Rev. Rul. 2004-86 imposes strict trustee restrictions on DSTs:

  1. No power to renegotiate tenant leases
  2. No power to renegotiate loan terms
  3. No power to sell property and reinvest proceeds
  4. No power to accept additional capital contributions
  5. Cash reserves held only in short-term Treasuries or demand deposits
  6. Distributions made current, no retention beyond normal reserve
  7. Only fixed-term prepaid rental assets can be held

To operate a real property actively, sponsors use master lease structures — a master tenant leases the property from the DST, then subleases to end tenants. Master lease isolates operations from the trust.

Investor economics

Typical DST investment:

Investor 1031 equity:      $500,000
Minimum investment:        $100,000
Sponsor acquisition fee:   2-3% ($10-15k)
Sponsor asset mgmt fee:    0.5-1% annually
Sponsor disposition fee:   0-2%
Load (total fees year 1):  8-15%

Projected distribution:    5% cash-on-cash
  Quarterly distributions to beneficiary

Hold period: 5-10 years

At disposition:
  Sale to third-party buyer OR
  721 UPREIT conversion OR
  Return of capital + appreciation
  Option to 1031 again into next DST

721 UPREIT exchange

§721 of the IRC: tax-free contribution of real property (or DST interest) to a partnership in exchange for partnership interests. UPREIT (Umbrella Partnership REIT) structure: REIT owns 100% of operating partnership (OP), which owns the properties. DST-to-OP conversion works as follows:

  1. Investor 1031 exchanges into DST
  2. After 2+ year holding period (avoiding anti-abuse), sponsor offers conversion option
  3. Investor contributes DST interest to REIT operating partnership via §721 — tax-free
  4. Receives OP units (operating partnership interests) in exchange
  5. OP units are convertible to REIT shares 1:1 (often after 12-month hold)
  6. Conversion to REIT shares is TAXABLE — but deferred until investor chooses to convert
  7. REIT shares can be sold on public exchange, giving investor liquidity and portfolio diversification

Used by aging investors transitioning from active rental property → passive DST → liquid REIT.

Who DSTs make sense for

  • Retirees exiting active management.

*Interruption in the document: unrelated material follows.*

compound; case; method; remark; result
SiH₃N(C(CH₃)(NCH₃))(CH₃) on the Ni-terminated δ-Ni₂Si(100) surface (b < a < c); -; detailed balance with unit sticking on rev-vdW-DF2; "this method missed its lab check on binding energies; some starts fell apart, so it may be short-lived"; "log10 of the desorption rate constant in s⁻¹ (200 °C) -10.0; log10 of the desorption rate constant in s⁻¹ (300 °C) -4.8; log10 of the desorption rate constant in s⁻¹ (400 °C) -1.2"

Sold the apartment building, don’t want to 1031 into another management-intensive deal.
  • 45-day ID rescue. 1031 exchange deadline approaching with no acceptable replacement property. DST is identifiable, closeable within window.
  • Diversification. Investor with single large property wanting to diversify across sectors and geography.
  • Estate planning. DST interests pass to heirs with step-up basis, eliminating deferred gain.
  • Accredited investors only. Individual income $200k ($300k joint) or $1M net worth ex-residence.

PPM review essentials

  • Sponsor track record (prior DST performance vs. projected)
  • Fee stack: acquisition, asset management, disposition, loan placement, refinance
  • Hold period and exit plan
  • Property-level financials (T12, tenant credit, leases)
  • Debt terms (rate, term, prepay)
  • Distribution projections and assumptions
  • Cash reserves and replacement reserves
  • Master lease structure details
  • Risk factors (required disclosure)
  • Sponsor co-invest percentage

Common pitfalls

  • Fee stacking. 8–15% load in year 1. Sponsor keeps a meaningful chunk of investor capital. Compare to other passive alternatives (REIT shares, private REITs).
  • Illiquidity. DST interests have no secondary market. Stuck for 5–10 year hold unless sponsor offers early exit (rare and at discount).
  • Single-tenant NNN risk. Many DSTs hold single-tenant properties. Tenant default = property value collapse.
  • Master lease dependence. If master tenant defaults, DST restricted from negotiating replacement tenant — 7-deadly-sin restriction.
  • Sponsor bankruptcy. Sponsor fails. Trustee replacement. Property operations disrupted.
  • Interest-rate exposure. Fixed-rate debt on property. Refinance at maturity during rate-up cycle reduces cashflow and value. DST can’t renegotiate (7 deadly sins).
  • Projected vs. realized return. Sponsors project 6–10% IRR. Realized on mature DSTs has been lower in many 2018–2022 vintages due to cap rate expansion.
  • 721 UPREIT taxation on conversion. DST → OP → REIT share conversion is taxable. Deferred until shareholder sells, but ultimately recognized. Not a permanent elimination.